It’s become the nearly ubiquitous replacement for “Turn it off and back on” - but it shouldn’t be. Sure, it might work, but what value does it add to your users experience, and how are you helping your development team understand the issues if you are just giving it the modern equivalent of percussive maintenance.

LinkedIn’s policy of delete cookies, then debug - not really helping.

What’s the big problem?

Telling customers to effectively reboot your app in their browser doesn’t help anybody in the long run. Whatever the issue was that precipitated the failed application state is more than likely going to occur again. If you aren’t trapping relevant data from the application, then you aren’t going to be able to see what could be fixed to prevent it happening again.

The biggest problem with training your support staff to use this as their first port of call means that your developers can’t possibly fix what they don’t know about. Sure, you might have crash or event reporting - but how do you know that it’s not impacted by the same failed state causing your user to have a problem?

It works, until it doesn’t.

The bigger problem with the default response being “clear your cookies” is that it won’t help server side issues. All wasting a users time with cookie clearing will do is frustrate them. They will be back with the same issue as soon as they are logged in again - and more than likely they are going to have to start the whole support journey again.

My experience will not be typical - every time I’ve had an issue that has meant I’ve had to resort to support has been because of a server side issue. This highlights another problem with (predominantly larger company) support - the assumption that users unable to facilitate the bug discovery process.
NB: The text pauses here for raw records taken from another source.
Estimates, from a fitted model

Columns: ML-estimated hardness [gigapascals]; ML-estimated thermal conductivity [W/(m K)]
Cr1.6Ge0.4O3: 18.2, 6.3
CuLa<sub>2</sub>O<sub>12</sub>P<sub>2</sub>W: 6.1, 2.2
FeCoPd (Fm-3m): 2.37, 70
Ta0.85Nb0.15C: 18.6, 46
LaFe2Sn2 (I4/mmm): 3.27, 6.7
BIr<sub>4</sub>Mg<sub>2</sub>Pd<sub>2</sub>: 7.0, 26
Ti<sub>0.82</sub>Mo<sub>0.03</sub>Ta<sub>0.07</sub>Al<sub>1.08</sub>: 4.53, 23
FeNiPdRh (Fm-3m, #225): 1.83, 63
CoCr<sub>3</sub>: 7.6, 9
In3SbAs2: 3.21, 8
Ti<sub>2</sub>Al<sub>0.42</sub>Sn<sub>0.58</sub>C: 3.98, 33
CeO<sub>6</sub>W<sub>2</sub>: 9.2, 3.9
Zr<sub>0.67</sub>W<sub>0.33</sub>C: 25.3, 21
Y3B5O12: 15.3, 11
LaNbSi: 5.7, 5.0
Pb<sub>0.94</sub>Ir<sub>0.06</sub>O<sub>1.968</sub> (P4<sub>2</sub>/mnm, #136): 4.78, 9
GeN<sub>3</sub>Sr<sub>3</sub>: 5.5, 2.7
Ta<sub>1.1</sub>Mn<sub>1.9</sub>: 8.6, 8
Se<sub>15</sub>Sr<sub>5</sub>Ta<sub>4</sub>: 1.97, 0.59
Ge<sub>8</sub>Sr<sub>5</sub>: 3.39, 6.8
Ti<sub>0.738</sub>Mn<sub>0.082</sub>Ta<sub>0.1</sub>Al<sub>1.08</sub>: 5.5, 16
Gd<sub>5</sub>N<sub>4</sub>: 7.4, 6.1
Cs7TaAs4: 1.14, 0.49
AgCoMnSi: 4.85, 17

Instead of creating pages telling users how to clear their cookies - help your users to help you by teaching them how to generate a HAR and then provide a secure mechanism for them to send it to your developers*.

A last resort

Build the tools into your web application that allow users to completely terminate their session and destroy the local storage if you must - but don’t make them mess around in the browser just to fix your mistake with zero value in return.

Keep cookie destruction away from first level support - if that’s a problem for you, there’s a bigger problem with your application that you need to address first.

There are all sorts of options for monitoring, it’s now super easy with products like Raygun - but there is no guarantee that you are getting the data you need when users end up in the predicament that has them talking to your support team.

Do your users a favour, show how much you love your developers - stop telling people to delete their cookies.


* Don’t receive HAR files insecurely - that includes email. Only people with exceptional privilege within the organisation should have access to them. HAR files contain tokens, PII and all sorts of other things that you don’t want to get in trouble for holding incorrectly.